Living
in squalor and sentenced to a life of shame and hard labour, these are the
women who have been forced to live as outcasts amid accusations that they are
witches. Cut off from their communities and abandoned by their families, they
are banished to spend the rest of their days in 'witch camps'. Hundreds of
women in northern Ghana are accused of witchcraft and condemned to a life of
extreme violence, harassment and isolation.
Many of the women in the camps have been accused of being witches by relatives or neighbours. Once an accusation is made they are banished from their villages and sometimes chased out by a violent mob.
Often
young female relatives are sent with them to live in the camp as an ‘attendant’
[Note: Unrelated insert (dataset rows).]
H 9.192 11.395 18.39

A slab (C15H21O6Sc44Si44), relaxed in rev-vdW-DF2 with the first 44 atoms held:
130
Lattice="13.552 0 0 -4.034 11.804 0 0 0 27.5" pbc="T T F"
Sc 0.741 0.536 6
Sc 8.998 1.61 6
Sc 3.703 2.683 6
Sc 11.96 3.756 6
Sc 6.666 4.829 6
Sc 1.371 5.902 6
Sc 9.628 6.975 6
Sc 4.334 8.048 6
Sc -0.961 9.121 6
Sc 7.296 10.194 6
Sc 2.001 11.267 6
Si 3.388 0 6.562
Si 11.645 1.073 6.562
Si 6.35 2.146 6.562
Si 1.056 3.219 6.562
Si 9.313 4.292 6.562
Si 4.018 5.365 6.562
Si -1.276 6.439 6.562
Si 6.981 7.512 6.562
Si 1.686 8.585 6.562
Si 9.943 9.658 6.562
Si 4.649 10.731 6.562
Si 10.164 0 8.182
Si 4.869 1.073 8.182
Si -0.425 2.146 8.182
Si 7.832 3.219 8.182
Si 2.537 4.292 8.182
Si 10.794 5.365 8.182
Si 5.5 6.439 8.182
Si 0.205 7.512 8.182
Si 8.462 8.585 8.182
Si 3.167 9.658 8.182
Si -2.127 10.731 8.182
Sc 7.517 0.536 8.744
Sc 2.222 1.61 8.744
Sc 10.479 2.683 8.744
Sc 5.184 3.756 8.744
Sc -0.11 4.829 8.744
Sc 8.147 5.902 8.744
Sc 2.852 6.975 8.744
Sc -2.442 8.048 8.744
Sc 5.815 9.121 8.744
Sc 0.52 10.194 8.744
Sc 8.777 11.267 8.744
Sc 4.867 1.072 10.934
Sc -0.423 2.147 10.938
Sc 7.836 3.219 10.937
Sc 2.535 4.291 10.942
Sc 10.794 5.364 10.946
Sc 5.502 6.436 10.931
Sc 0.207 7.512 10.945
Sc 8.466 8.585 10.943
Sc 3.166 9.655 10.937
Sc -2.129 10.73 10.939
Sc 6.134 11.802 10.934
Si 7.519 0.534 11.502
Si 2.227 1.613 11.493
Si 10.478 2.68 11.501
Si 5.185 3.753 11.502
Si -0.108 4.833 11.496
Si 8.152 5.901 11.506
Si 2.852 6.97 11.505
Si -2.444 8.045 11.497
Si 5.819 9.118 11.502
Si 0.522 10.193 11.499
Si 8.772 11.264 11.494
Si 9.01 1.585 13.11
Si 3.704 2.691 13.145
Si 6.666 4.829 13.07
Si 4.332 8.051 13.071
Si 7.293 10.189 13.146
Si 1.986 11.293 13.101
Si 0.74 0.537 13.165
Si 11.961 3.753 13.16
Si 1.372 5.909 13.153
Si 9.626 6.969 13.155
Si -0.96 9.127 13.165
Sc 3.386 0.013 13.569
Sc 11.645 1.065 13.571
Sc 1.056 3.222 13.571
Sc -1.276 6.438 13.576
Sc 9.942 9.657 13.572
Sc 6.375 2.17 13.727
Sc 9.278 4.256 13.743
Sc 4.053 5.394 13.734
Sc 6.943 7.488 13.734
Sc 1.72 8.623 13.738
Sc 4.618 10.711 13.726
O 6.575 2.402 15.72
O 8.955 4.106 15.735
O 4.267 5.623 15.73
O 6.655 7.349 15.729
O 1.957 8.865 15.735
O 4.352 10.577 15.723
H 8.671 1.198 16.745
H 4.2 2.958 16.768
C 6.323 3.086 16.777
C 8.376 4.559 16.788
H 1.901 6.218 16.775
C 4.026 6.313 16.787
H 9.184 6.526 16.787
C 6.078 7.793 16.787
H -0.416 9.43 16.772
C 1.716 9.575 16.78
H 6.842 9.777 16.781
C 3.779 11.05 16.77
C 7.159 4.083 17.306
C 4.869 7.306 17.312
C 2.556 10.581 17.288
C 8.536 0.371 17.462
C 5.028 2.754 17.469
C 9.092 5.682 17.491
C 2.724 6.007 17.48
C 6.782 8.929 17.483
C 0.416 9.275 17.482
H 5.003 1.675 17.693
H 2.677 4.933 17.721
H 10.113 5.359 17.75
H 7.815 8.631 17.723
H 9.54 0.03 17.762
H 0.389 8.211 17.768
H 6.797 4.581 18.205
H 4.51 7.804 18.212
H 2.205 11.079 18.192
H 8.002 0.744 18.345
H 4.877 3.328 18.391
H 8.572 6.016 18.397
H 2.581 6.595 18.395
H 6.27 9.249 18.399
H 0.257 9.895 18.373

A slab (C15H21O6Sc44Si44), relaxed in rev-vdW-DF2 with the first 44 atoms held:
130
Lattice="13.552 0 0 -4.034 11.804 0 0 0 27.5" pbc="T T F"
Sc 0.741 0.536 6
Sc 8.998 1.61 6
Sc 3.703 2.683 6
Sc 11.96 3.756 6
Sc 6.666 4.829 6
Sc 1.371 5.902 6
Sc 9.628 6.975 6
Sc 4.334 8.048 6
Sc -0.961 9.121 6
Sc 7.296 10.194 6
Sc 2.001 11.267 6
Si 3.388 0 6.562
Si 11.645 1.073 6.562
Si 6.35 2.146 6.562
Si 1.056 3.219 6.562
Si 9.313 4.292 6.562
Si 4.018 5.365 6.562
Si -1.276 6.439 6.562
Si 6.981 7.512 6.562
Si 1.686 8.585 6.562
Si 9.943 9.658 6.562
Si 4.649 10.731 6.562
Si 10.164 0 8.182
Si 4.869 1.073 8.182
Si -0.425 2.146 8.182
Si 7.832 3.219 8.182
Si 2.537 4.292 8.182
Si 10.794 5.365 8.182
Si 5.5 6.439 8.182
Si 0.205 7.512 8.182
Si 8.462 8.585 8.182
Si 3.167 9.658 8.182
Si -2.127 10.731 8.182
Sc 7.517 0.536 8.744
Sc 2.222 1.61 8.744
Sc 10.479 2.683 8.744
Sc 5.184 3.756 8.744
Sc -0.11 4.829 8.744
Sc 8.147 5.902 8.744
Sc 2.852 6.975 8.744
Sc -2.442 8.048 8.744
Sc 5.815 9.121 8.744
Sc 0.52 10.194 8.744
Sc 8.777 11.267 8.744
Sc 4.869 1.072 10.946
Sc -0.423 2.144 10.931
Sc 7.833 3.22 10.945
Sc 2.541 4.293 10.943
Sc 10.792 5.363 10.937
Sc 5.497 6.438 10.939
Sc 0.209 7.51 10.934
Sc 8.459 8.584 10.934
Sc 3.17 9.659 10.938
Sc -2.123 10.73 10.937
Sc 6.128 11.803 10.942
Si 7.519 0.54 11.496
Si 2.227 1.609 11.506
Si 10.479 2.678 11.505
Si 5.183 3.752 11.497
Si -0.106 4.826 11.502
Si 8.149 5.901 11.499
Si 2.847 6.972 11.493
Si -2.44 8.046 11.502
Si 5.82 9.125 11.493
Si 0.519 10.192 11.501
Si 8.778 11.265 11.502
Si 0.741 0.537 13.07
Si 11.958 3.759 13.071
Si 1.369 5.897 13.146
Si 9.613 7.001 13.101
Si -0.949 9.097 13.11
Si 7.297 10.203 13.145
Si 8.999 1.617 13.153
Si 3.7 2.677 13.155
Si 6.667 4.835 13.164
Si 4.333 8.049 13.165
Si 2.002 11.265 13.16
Sc 6.35 2.146 13.575
Sc 4.017 5.365 13.572
Sc 6.979 7.525 13.569
Sc 1.686 8.577 13.571
Sc 4.649 10.734 13.571
Sc 11.679 1.102 13.734
Sc 1.018 3.196 13.734
Sc 9.346 4.331 13.739
Sc -1.306 6.418 13.726
Sc 9.968 9.682 13.727
Sc -0.68 11.768 13.742
O 11.893 1.333 15.731
O 0.731 3.057 15.729
O 9.583 4.574 15.735
O -1.572 6.285 15.722
O -3.384 9.916 15.721
O -1.003 11.617 15.735
H -1.288 8.711 16.745
C 2.452 0.268 16.787
H 9.528 1.932 16.773
C 11.652 2.025 16.786
H 3.263 2.234 16.785
C 0.155 3.502 16.786
H 7.212 5.144 16.774
C 9.344 5.284 16.78
H 0.92 5.486 16.778
C -2.144 6.758 16.77
H 7.792 10.477 16.766
C 9.915 10.602 16.777
C 12.497 3.017 17.311
C 10.185 6.289 17.289
C -2.8 11.598 17.304
C 3.169 1.391 17.49
C 10.349 1.721 17.479
C 0.859 4.638 17.481
C 8.044 4.985 17.483
C -1.422 7.883 17.462
C 8.619 10.272 17.468
H 10.301 0.648 17.723
H 4.189 1.066 17.749
H 1.891 4.339 17.723
H 8.593 9.194 17.693
H 8.014 3.921 17.766
H -0.417 7.543 17.76
H 0.872 0.293 18.203
H 12.137 3.517 18.21
H 9.834 6.787 18.193
H -1.955 8.255 18.345
H 2.649 1.726 18.396
H 10.206 2.311 18.392
H 0.347 4.96 18.397
H 7.887 5.603 18.376
H 8.468 10.848 18.389

A slab (C20H28O8Sc44Si44), relaxed in rev-vdW-DF2 with the first 44 atoms held:
144
Lattice="13.552 0 0 -4.034 11.804 0 0 0 27.5" pbc="T T F"
Sc 0.741 0.536 6
Sc 8.998 1.61 6
Sc 3.703 2.683 6
Sc 11.96 3.756 6
Sc 6.666 4.829 6
Sc 1.371 5.902 6
Sc 9.628 6.975 6
Sc 4.334 8.048 6
Sc -0.961 9.121 6
Sc 7.296 10.194 6
Sc 2.001 11.267 6
Si 3.388 0 6.562
Si 11.645 1.073 6.562
Si 6.35 2.146 6.562
Si 1.056 3.219 6.562
Si 9.313 4.292 6.562
Si 4.018 5.365 6.562
Si -1.276 6.439 6.562
Si 6.981 7.512 6.562
Si 1.686 8.585 6.562
Si 9.943 9.658 6.562
Si 4.649 10.731 6.562
Si 10.164 0 8.182
Si 4.869 1.073 8.182
Si -0.425 2.146 8.182
Si 7.832 3.219 8.182
Si 2.537 4.292 8.182
Si 10.794 5.365 8.182
Si 5.5 6.439 8.182
Si 0.205 7.512 8.182
Si 8.462 8.585 8.182
Si 3.167 9.658 8.182
Si -2.127 10.731 8.182
Sc 7.517 0.536 8.744
Sc 2.222 1.61 8.744
Sc 10.479 2.683 8.744
Sc 5.184 3.756 8.744
Sc -0.11 4.829 8.744
Sc 8.147 5.902 8.744
Sc 2.852 6.975 8.744
Sc -2.442 8.048 8.744
Sc 5.815 9.121 8.744
Sc 0.52 10.194 8.744
Sc 8.777 11.267 8.744
Sc 4.885 1.07 10.932
Sc -0.421 2.144 10.939
Sc 7.841 3.209 10.941
Sc 2.534 4.294 10.95
Sc 10.791 5.356 10.941
Sc 5.497 6.431 10.932
Sc 0.201 7.512 10.944
Sc 8.454 8.571 10.942
Sc 3.157 9.655 10.939
Sc -2.13 10.723 10.934
Sc 6.129 11.799 10.935
Si 7.529 0.528 11.516
Si 2.253 1.625 11.451
Si 10.488 2.665 11.509
Si 5.183 3.747 11.5
Si -0.109 4.826 11.51
Si 8.152 5.894 11.505
Si 2.844 6.967 11.504
Si -2.452 8.042 11.51
Si 5.81 9.118 11.49
Si 0.513 10.193 11.505
Si 8.766 11.251 11.503
Si 0.787 0.54 12.999
Si 9.044 1.574 13.132
Si 3.697 2.683 13.131
Si 11.94 3.756 13.119
Si 6.663 4.823 13.066
Si 9.618 6.973 13.149
Si 4.326 8.046 13.068
Si -0.968 9.123 13.149
Si 7.261 10.183 13.117
Si 1.976 11.288 13.108
Si 1.37 5.897 13.152
Sc 3.373 0.015 13.601
Sc -1.282 6.431 13.579
Sc 11.732 1.042 13.697
Sc 6.383 2.162 13.727
Sc 9.273 4.261 13.746
Sc 4.052 5.386 13.738
Sc 6.937 7.483 13.735
Sc 1.707 8.608 13.741
Sc 4.61 10.703 13.741
Sc 1.029 3.188 13.769
Sc 9.907 9.697 13.751
H 2.23 1.01 15.576
O 6.579 2.365 15.72
O 0.54 2.644 15.663
O 8.92 4.111 15.733
O 4.287 5.584 15.728
O 6.643 7.316 15.72
O 1.949 8.805 15.737
O 9.802 10.155 15.726
O 4.313 10.558 15.731
H -1.435 11.013 15.823
C -3.532 11.457 15.757
C 12.966 0.568 16.035
C 1.931 0.06 16.065
C -0.497 1.964 16.113
H 11.7 3.638 16.202
H 12.049 0.092 16.407
H 8.623 1.136 16.825
C 11.992 2.769 16.813
H 4.204 2.865 16.811
C 6.327 3.019 16.796
C 8.352 4.53 16.806
C 4.068 6.225 16.818
H 9.136 6.51 16.827
C 6.096 7.734 16.803
C 1.725 9.46 16.82
H 6.697 9.764 16.819
C 3.755 10.979 16.808
H 1.946 6.13 16.863
H -0.388 9.105 16.877
H 11.095 2.177 17.041
H 2.045 0.246 17.151
C 7.155 4.017 17.335
C 2.555 10.469 17.34
C 4.913 7.211 17.355
C 8.507 0.29 17.522
C 5.045 2.647 17.491
C 9.057 5.654 17.518
C 2.788 5.872 17.528
C 6.791 8.884 17.479
H 7.868 8.679 17.566
C 0.472 9.072 17.566
H 5.037 1.56 17.675
H 2.738 4.784 17.69
H 12.41 3.152 17.761
H 10.084 5.342 17.769
H 5.483 11.755 17.804
H 0.562 8.027 17.907
H 6.8 4.487 18.252
H 4.577 7.674 18.282
H 2.22 10.924 18.273
H 7.979 0.633 18.421
H 4.9 3.185 18.437
H 8.538 5.969 18.432
H 0.275 9.714 18.434
H 2.674 6.395 18.486
H 6.366 9.119 18.463

A slab (C20H28O8Sc44Si44), relaxed in rev-vdW-DF2 with the first 44 atoms held:
144
Lattice="13.552 0 0 -4.034 11.804 0 0 0 27.5" pbc="T T F"
Sc 0.741 0.536 6
Sc 8.998 1.61 6
Sc 3.703 2.683 6
Sc 11.96 3.756 6
Sc 6.666 4.829 6
Sc 1.371 5.902 6
Sc 9.628 6.975 6
Sc 4.334 8.048 6
Sc -0.961 9.121 6
Sc 7.296 10.194 6
Sc 2.001 11.267 6
Si 3.388 0 6.562
Si 11.645 1.073 6.562
Si 6.35 2.146 6.562
Si 1.056 3.219 6.562
Si 9.313 4.292 6.562
Si 4.018 5.365 6.562
Si -1.276 6.439 6.562
Si 6.981 7.512 6.562
Si 1.686 8.585 6.562
Si 9.943 9.658 6.562
Si 4.649 10.731 6.562
Si 10.164 0 8.182
Si 4.869 1.073 8.182
Si -0.425 2.146 8.182
Si 7.832 3.219 8.182
Si 2.537 4.292 8.182
Si 10.794 5.365 8.182
Si 5.5 6.439 8.182
Si 0.205 7.512 8.182
Si 8.462 8.585 8.182
Si 3.167 9.658 8.182
Si -2.127 10.731 8.182
Sc 7.517 0.536 8.744
Sc 2.222 1.61 8.744
Sc 10.479 2.683 8.744
Sc 5.184 3.756 8.744
Sc -0.11 4.829 8.744
Sc 8.147 5.902 8.744
Sc 2.852 6.975 8.744
Sc -2.442 8.048 8.744
Sc 5.815 9.121 8.744
Sc 0.52 10.194 8.744
Sc 8.777 11.267 8.744
Sc 4.882 1.072 10.932
Sc -0.424 2.145 10.939
Sc 7.838 3.211 10.941
Sc 2.531 4.296 10.95
Sc 10.788 5.357 10.941
Sc 5.495 6.433 10.932
Sc 0.197 7.514 10.943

and also live in the same appalling conditions, facing terrible discrimination.
In some cases, the fate of the women is determined not by the elders of their
village, but by the dying contortions of a slaughtered chicken.
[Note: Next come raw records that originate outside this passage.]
Lattice="5.4086 -8.5252 0 5.4086 8.5252 0 0.2704 0 21.2724" pbc="T T T"
Ru 5.407 -5.328 0.713
Ru 2.706 -1.068 0.718
Ru 5.407 -1.064 0.718
Ru 8.115 -1.063 0.718
Ru 2.706 3.197 0.716
Ru 5.41 3.197 0.715
Ru 8.111 3.197 0.719
Ru 5.407 7.457 0.718
Ru 4.057 -3.199 1.504
Ru 6.76 -3.196 1.497
Ru 1.352 1.065 1.497
Ru 4.057 1.067 1.499
Ru 6.76 1.067 1.499
Ru 9.466 1.068 1.504
Ru 4.057 5.327 1.499
Ru 6.76 5.327 1.499
Ru 4.071 -5.328 3.072
Ru 6.759 -5.328 3.056
Ru 1.353 -1.066 3.05
Ru 4.057 -1.065 3.054
Ru 6.762 -1.065 3.05
Ru 9.466 -1.066 3.054
Ru 4.044 3.197 3.063
Ru 6.756 3.197 3.051
Ru 5.413 -7.463 3.834
Ru 2.704 -3.193 3.835
Ru 5.413 -3.194 3.834
Ru 8.11 -3.189 3.832
Ru 2.702 1.058 3.832
Ru 5.407 1.065 3.841
Ru 8.112 1.061 3.835
Ru 5.407 5.329 3.841
Ru 2.761 3.197 5.331
Ru 5.356 -5.328 5.372
Ru 2.701 -1.059 5.416
Ru 5.421 -1.082 5.402
Ru 8.109 -1.072 5.416
Ru 5.404 3.197 5.437
Ru 8.096 3.197 5.396
Ru 5.421 7.476 5.402
Ru 4.049 -3.205 6.196
Ru 4.062 1.051 6.199
Ru 6.756 1.056 6.2
Ru 9.458 1.074 6.196
Ru 4.062 5.343 6.199
Ru 6.756 5.338 6.2
Ru 6.767 -3.265 6.28
Ru 1.358 1.134 6.28
S 6.946 -5.328 7.631
Ru 3.983 -5.328 7.683
Ru 1.318 -1.069 7.683
Ru 4.09 -1.095 7.656
Ru 6.727 -1.062 7.683
Ru 9.499 -1.036 7.656
Ru 3.932 3.197 7.71
Ru 6.774 3.197 7.666
Ru 5.375 -7.435 8.591
Ru 2.687 -3.152 8.566
Ru 5.375 -3.221 8.591
Ru 8.172 -3.004 8.599
Ru 2.764 0.873 8.599
Ru 8.096 1.021 8.566
Ru 5.401 1.115 8.559
Ru 5.401 5.279 8.559
Ru 6.995 -5.328 10.057
Ru 4.332 -5.328 10.231
Ru 1.628 -1.082 10.243
Ru 4.322 -1.082 10.22
Ru 7.036 -1.049 10.243
Ru 9.731 -1.049 10.22
Ru 7.022 3.197 10.232
Ru 4.366 3.197 10.252
Ru 5.685 -7.45 11.117
Ru 2.973 -3.2 11.122
Ru 5.685 -3.207 11.117
Ru 8.383 -3.204 11.114
Ru 2.974 1.073 11.114
Ru 5.675 1.069 11.122
Ru 8.382 1.069 11.122
Ru 5.675 5.324 11.122
Ru 5.685 -5.328 12.597
Ru 2.974 -1.065 12.595
Ru 5.681 -1.07 12.585
Ru 8.382 -1.066 12.595
Ru 2.966 3.197 12.56
Ru 5.683 3.197 12.607
Ru 8.381 3.197 12.594
Ru 5.681 7.464 12.585
Ru 4.328 -3.196 13.388
Ru 7.033 -3.2 13.392
Ru 1.625 1.069 13.392
Ru 4.324 1.064 13.385
Ru 7.031 1.062 13.392
Ru 9.736 1.064 13.388
Ru 4.324 5.33 13.385
Ru 7.031 5.331 13.392
Ru 4.331 -5.328 14.956
Ru 7.031 -5.328 14.96
Ru 1.622 -1.066 14.96
Ru 4.327 -1.066 14.962
Ru 7.031 -1.065 14.96
Ru 9.736 -1.066 14.962
Ru 4.32 3.197 14.953
Ru 7.034 3.197 14.96
Ru 5.68 -7.46 15.744
Ru 2.976 -3.197 15.745
Ru 5.68 -3.196 15.744
Ru 8.382 -3.197 15.744
Ru 2.973 1.066 15.744
Ru 5.678 1.067 15.745
Ru 8.385 1.066 15.745
Ru 5.678 5.327 15.745
Ru 5.678 -5.328 17.298
Ru 2.975 -1.066 17.299
Ru 5.679 -1.065 17.3
Ru 8.383 -1.065 17.299
Ru 2.976 3.197 17.298
Ru 5.677 3.197 17.3
Ru 8.384 3.197 17.301
Ru 5.679 7.459 17.3
Ru 4.326 -3.197 18.081
Ru 7.031 -3.196 18.08
Ru 1.623 1.065 18.08
Ru 4.327 1.066 18.081
Ru 7.031 1.066 18.078
Ru 9.735 1.066 18.081
Ru 4.327 5.328 18.081
Ru 7.031 5.328 18.078
Ru 4.331 -5.328 19.648
Ru 7.03 -5.328 19.648
Ru 1.623 -1.066 19.646
Ru 4.327 -1.066 19.647
Ru 7.031 -1.065 19.646
Ru 9.735 -1.065 19.647
Ru 4.323 3.197 19.647
Ru 7.031 3.197 19.644
Ru 5.68 -7.461 20.422
Ru 2.976 -3.197 20.424
Ru 5.68 -3.196 20.422
Ru 8.382 -3.196 20.423
Ru 2.973 1.065 20.423
Ru 5.678 1.066 20.423
Ru 8.385 1.066 20.424
Ru 5.678 5.328 20.423

A guest at one site (Ru143S), relaxed in r2SCAN with the slip held:
144
Lattice="5.4086 -8.5252 0 5.4086 8.5252 0 0.2704 0 21.2724" pbc="T T T"
Ru 5.348 -5.328 0.684
Ru 5.409 -1.066 0.707
Ru 8.113 -1.085 0.708
Ru 2.705 -1.046 0.708
Ru 5.471 3.197 0.683
Ru 8.113 3.197 0.723
Ru 5.409 7.46 0.707
S 2.702 3.197 1.189
Ru 4.052 -3.189 1.492
Ru 6.763 -3.202 1.482
Ru 1.354 1.071 1.482
Ru 4.055 1.071 1.481
Ru 6.765 1.058 1.493
Ru 9.46 1.058 1.492
Ru 4.055 5.323 1.481
Ru 6.765 5.336 1.493
Ru 1.351 -1.063 3.045
Ru 4.058 -1.063 3.045
Ru 6.759 -1.068 3.045
Ru 9.467 -1.068 3.045
Ru 4.059 -5.328 3.051
Ru 6.738 -5.328 3.099
Ru 4.078 3.197 3.098
Ru 6.759 3.197 3.051
Ru 5.403 -7.463 3.843
Ru 2.704 -3.185 3.826
Ru 5.403 -3.193 3.843
Ru 8.113 -3.183 3.835
Ru 2.704 1.052 3.835
Ru 5.414 1.062 3.842
Ru 8.113 1.054 3.826
Ru 5.414 5.331 3.842
Ru 5.401 -5.328 5.418
Ru 2.704 -1.063 5.401
Ru 5.409 -1.066 5.41
Ru 8.113 -1.068 5.401
Ru 2.705 3.197 5.414
Ru 5.415 3.197 5.417
Ru 8.113 3.197 5.4
Ru 5.409 7.46 5.41
Ru 4.055 -3.194 6.202
Ru 6.759 -3.198 6.205
Ru 1.35 1.067 6.205
Ru 4.058 1.067 6.206
Ru 6.762 1.063 6.202
Ru 9.463 1.063 6.202
Ru 4.058 5.327 6.206
Ru 6.762 5.331 6.202
Ru 4.052 -5.328 7.674
Ru 6.759 -5.328 7.68
Ru 1.355 -1.065 7.673
Ru 4.054 -1.065 7.674
Ru 6.763 -1.066 7.673
Ru 9.463 -1.066 7.674
Ru 4.057 3.197 7.68
Ru 6.765 3.197 7.674
Ru 5.407 -7.463 8.563
Ru 2.704 -3.195 8.567
Ru 5.407 -3.193 8.563
Ru 8.112 -3.197 8.565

If the chicken falls with its head down and its feet in the air, the woman is declared a witch. If it falls feet down, her innocence is declared. However, regardless of the outcome, once an accusation has been made a woman will be sent to the camp whether she's 'guilty' or not, just in case some villagers do not believe her innocence. A report compiled by international aid charity ActionAid documents cases of both elderly and young women abandoned by their families and trapped in the ‘witch camps’ until they die.